Search code examples
pythonnlpporter-stemmer

Maintain proper nouns and capitalised words while stemming


I am designing a text processing program and need to stem the words for exploratory analysis later. One of my processes is to stem the words and I have to use Porter Stemmer.

I have designed a DataFrame structure to store my data. Furthermore, I have also designed a function to apply to the DataFrame.
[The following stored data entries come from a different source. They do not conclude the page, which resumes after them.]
Calculated properties

Crystal	Space group	Case	Theory	Remark	Result
lutetium scandium oxide (LuScO3)	P63cm, no. 185	-	hybrid DFT (HSE06)	-	calculated least direct gap 4.71 eV
TiTa2Nb2	C2/m, no. 12	wavelength: 633, thickness: 10	DFT (PBEsol)	-	mean absorption of a small sphere in water from 400 to 700 nm 14.8 μm² per μm³; mean absorption of a small sphere in water from 700 to 1350 nm 3.6 μm² per μm³; mean ε2 of the transitions between bands from 800 to 2500 nm 45.9
Ca6HfO8	Fm-3m, no. 225	-	an optimally tuned hybrid with spin-orbit coupling	-	calculated band gap 7.02 eV
ScHf2N3	C2/m, no. 12	-	r2SCAN+rVV10	-	formation energy -2.13 eV per atom
Lu2UO6	P2/c, no. 13	temperature: 900, bands: hse06, carriers: electrons, doping: 19	perturbation theory (r2SCAN)	-	electronic permittivity, as AMSET was given it 5.8
CuV2O6	P-1	-	hybrid DFT (HSE06)	without scattering by spins	lattice thermal conductivity along a at 300 K by the Boltzmann equation in HSE06 6.12 W/(m K); lattice thermal conductivity along b at 300 K by the Boltzmann equation in HSE06 4.29 W/(m K); lattice thermal conductivity along c at 300 K by the Boltzmann equation in HSE06 3.87 W/(m K); mean lattice thermal conductivity with one isotope of each element at 300 K by the Boltzmann equation in HSE06 4.49 W/(m K); lattice thermal conductivity in its best direction at 300 K by the Boltzmann equation in HSE06 6.53 W/(m K)
Ba3Ge2B6O16	P-1, no. 2	-	BSE on r2SCAN	-	linear dichroism of the O K edge 4.58 Mb; depth of the O K edge's first peak under the conduction band by the Bethe-Salpeter equation 2.6 eV
Rb2CdSnO4	I-4	-	DFT (r2SCAN)	-	formation energy -1.58 eV per atom
Hf2(CN2)N2	P-3m1, no. 164	-	r2SCAN+rVV10	-	formation energy -1.36 eV per atom
Mg4ZnIn3(001) surface	P4/mmm, no. 123	-	r2SCAN+rVV10	-	surface energy 0.85 J/m²
Ni4Si	Cmmm, no. 65	-	DFT (r2SCAN)	-	bulk modulus 230 GPa
Na3Sn4S8	P2/m	-	r2SCAN+rVV10	-	Young's modulus 55 GPa
Na2Mg5Ga3	I4/mmm, no. 139	-	Meep, on r2SCAN	-	wire-grid extinction ratio at 365 nm 25.0 dB; wire-grid transmittance at 365 nm 78 %
Cu2Al2TeSe3	C2, no. 5	-	hybrid DFT (HSE06)	-	calculated band gap 2.11 eV
Hf2Zr2C3(201) surface	C2/m, no. 12	-	DFT (r2SCAN)	-	surface energy 2.35 J/m²
barium hexagallate (BaGa12O19)	-	(10-12) surface	r2SCAN+rVV10	-	ionization potential 5.20 eV
YTiSbO6	P312, no. 149	-	r2SCANh	-	calculated band gap 4.38 eV
AuSi(021) surface	Cmcm, no. 63	-	DFT (r2SCAN)	-	work function 4.68 eV
Hf3SnO8	P2	-	BSE on r2SCAN	-	linear dichroism of the O K edge 2.04 Mb; depth of the O K edge's first peak under the conduction band by the Bethe-Salpeter equation 0.0 eV
Nb4Pd5(310) surface	I4/mmm, no. 139	-	DFT (r2SCAN)	-	work function 4.06 eV
NaZn3V4O12	R-3	-	r2SCAN+U	-	bulk modulus 215 GPa
Mg2CdTe3	Imm2	temperature: 300, mass of: Mg, mass: 112.4	Boltzmann equation in r2SCAN+rVV10, with Mg's mass set to 112.4	-	share of the lattice thermal conductivity that is tunnelling between modes at 300 K by the Boltzmann equation in r2SCAN, with one element's mass changed 1.61 %; share of the heat-carrying phonons' scattering that is by four-phonon collisions at 300 K by the Boltzmann equation in r2SCAN, with one element's mass changed 24.0 %; free path beyond which half of the heat is carried at 300 K by the Boltzmann equation in r2SCAN, with one element's mass changed 146.9 nm; lattice thermal conductivity along a at 300 K by the Boltzmann equation in r2SCAN, with one element's mass changed 6.62 W/(m K); lattice thermal conductivity along b at 300 K by the Boltzmann equation in r2SCAN, with one element's mass changed 6.15 W/(m K); lattice thermal conductivity along c at 300 K by the Boltzmann equation in r2SCAN, with one element's mass changed 6.07 W/(m K)
Fe9O10	P-1, no. 2	-	Meep, on r2SCAN+U with the gap of HSE06	-	wire-grid extinction ratio at 248 nm 14.7 dB; wire-grid transmittance at 248 nm 60 %
Y2ZrO5	P21/c, no. 14	-	DFT (r2SCAN)	-	volume 13.4 Å³ per atom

DFT results

At the RPBE//rev-vdW-DF2 level, breakdown of B2 already adsorbed on mixed aluminum/cobalt-terminated CoAl(110) into 2 adsorbed boron atoms (remark: not checked against measurements; the surface itself rearranges) shows a reaction energy (each species adsorbed separately) of -1.09 eV.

When I apply the function to the DataFrame, the stemming works but it does not keep the capitalised (or proper nouns) words.

A snippet of my code:

from nltk.stem.porter import PorterStemmer

def stemming(word):
    stemmer = PorterStemmer()
    word = str(word)
    if word.title():
        stemmer.stem(word).capitalize()
    elif word.isupper():
        stemmer.stem(word).upper()
    else:
        stemmer.stem(word)
    return word

dfBody['body'] = dfBody['body'].apply(lambda x: [stemming(y) for y in x])

This is my result with that has no capitalised words: output

Sample of dataset (my dataset is very large):

file    body
PP3169 ['performing', 'Maker', 'USA', 'computer', 'Conference', 'NIPS']

Expected output (after applying stemming function):

file    body
PP3169 ['perform', 'Make', 'USA', 'comput', 'Confer', 'NIPS']

Any advice will be greatly appreciated!


Solution

  • First: you should assing result to word

    word = stemmer.stem(word).capitalize()
    

    Second: word.title() doesn't check if word is capitalized but it creates capitalized word so you should check

    if word == word.title():
    

    eventually

    if word[0].isupper() and word[1:].islower():
    

    def stemming(word):
        stemmer = PorterStemmer()
        word = str(word)
        if word == word.title():
            word = stemmer.stem(word).capitalize()
        elif word.isupper():
            word = stemmer.stem(word).upper()
        else:
            word = stemmer.stem(word)
        return word